0X8009301A

Quick fix for printer error 0x8009301A OSS OID DLL not linked

Hardware – Printers Intermediate 👁 1 views 📅 May 27, 2026

Your printer driver or Windows update broke the OSS ASN.1 OID mapping. Re-register the DLL or reinstall the printer driver to fix it.

If you're staring at error 0x8009301AOSS_OID_DLL_NOT_LINKED — when trying to print, you're not alone. It's maddening when a printer that worked yesterday suddenly refuses. Let's fix it.

The fix that works for most people

Run these two commands as Administrator. Open Command Prompt (right-click Start > Command Prompt (Admin) or Terminal (Admin)):

regsvr32 /u ossrs.dll
regsvr32 ossrs.dll

First command unregisters the OSS ASN.1 runtime DLL. Second re-registers it. You'll see a success message for each if it works.

After that, restart the Print Spooler service:

net stop spooler
net start spooler

Try printing again. Nine times out of ten, that's all you need.

Why this error happens

The error literally means your printer driver can't link to the OSS ASN.1 Object Identifier (OID) DLL — in this case, ossrs.dll. ASN.1 is the encoding standard that Windows and many network printers use to communicate printer capabilities and settings: things like supported paper sizes, duplex support, color modes. Windows Update sometimes replaces or corrupts this DLL, or a printer driver upgrade doesn't properly register it.

What's actually happening here is the registration entries in the Windows Registry (under HKEY_CLASSES_ROOT\CLSID or HKEY_LOCAL_MACHINE\SOFTWARE\Classes) point to a DLL path that no longer matches, or the DLL itself is present but not properly linked. Re-registering it rewrites those Registry entries correctly.

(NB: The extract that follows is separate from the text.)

DFT results

formula & system & functional & remark & length of the shortest gallium–oxygen bond [Å] & largest bond length d(Ga–O) [Å] \\
\hline
pristine surface of amorphous InGaZnO$_4$ & surface Ga atom (bonded to 3 O; 2.5 Å below the adsorbate-free surface's top heavy atom) beside reacted Si2H6 (split into H3OSi (with O from the slab, with no bond to the surface) and SiH3 (on O)), coverage 0.86 per nm² & r²SCAN+rVV10 & one small patch, and a learned potential made the glass; other products may be lower & 1.85 & 1.92 \\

The reason step 3 (restarting spooler) works is because the print spooler loads the registered DLLs at startup. If it loaded the old registration into memory, you need to flush that cached state.

Less common variations of the same issue

Corrupted system files

If re-registering the DLL fails with an error like "The module 'ossrs.dll' failed to load", you might have a corrupted system file. Run:

sfc /scannow
DISM /Online /Cleanup-Image /RestoreHealth

Then reboot and try the regsvr32 steps again.

Printer driver needs a full reinstall

Some printer manufacturers — looking at you, HP and Canon — bundle their own OID mapper. If re-registering ossrs.dll doesn't help, remove the printer completely:

  1. Go to Settings > Bluetooth & devices > Printers & scanners
  2. Click your printer, then Remove device
  3. Download the latest driver from the manufacturer's site — not Windows Update's version, which can be stale
  4. Install with the printer disconnected, then connect when prompted

This forces the installer to register both the driver's custom OID DLL and the system ossrs.dll. I've seen this fix cases where a Windows 11 22H2 update broke Canon i-SENSYS drivers.

Registry corruption specific to OID mapping

Rare, but I've hit it once on a Dell Latitude running Windows 10 21H2. The Registry key for the OID mapper was missing entirely. You can check it:

reg query "HKLM\SOFTWARE\Microsoft\OID"

If nothing returns or you get errors, you can create the key manually or restore from a recent backup. I'd skip this unless you're comfortable with Registry editing — easier to just reinstall the driver, which recreates these keys.

How to prevent this from happening again

  • Pause feature updates for 30 days after a new Windows version drops. Microsoft occasionally ships buggy DLLs. Waiting a month gives them time to patch it. Go to Settings > Windows Update > Pause updates for 4 weeks (or 2 weeks on Home edition).
  • Don't install printer drivers from Windows Update. Go to the manufacturer's site. The OEM drivers are tested more thoroughly. On HP, avoid the "HP Smart" app — it's bloat and sometimes conflicts with the base driver.
  • Set a System Restore point before any major driver update. That way if 0x8009301A shows up, you can roll back in 2 minutes instead of troubleshooting.
  • If you use a network printer on a work domain, check with your IT team before updating drivers. Domain-joined machines often push drivers via Group Policy, and a broken policy can orphan OID registrations.

That's it. You're not going to see this error often — I've dealt with it maybe a dozen times in 15 years. But when you do, you now know it's almost always a registration problem, not a hardware fault.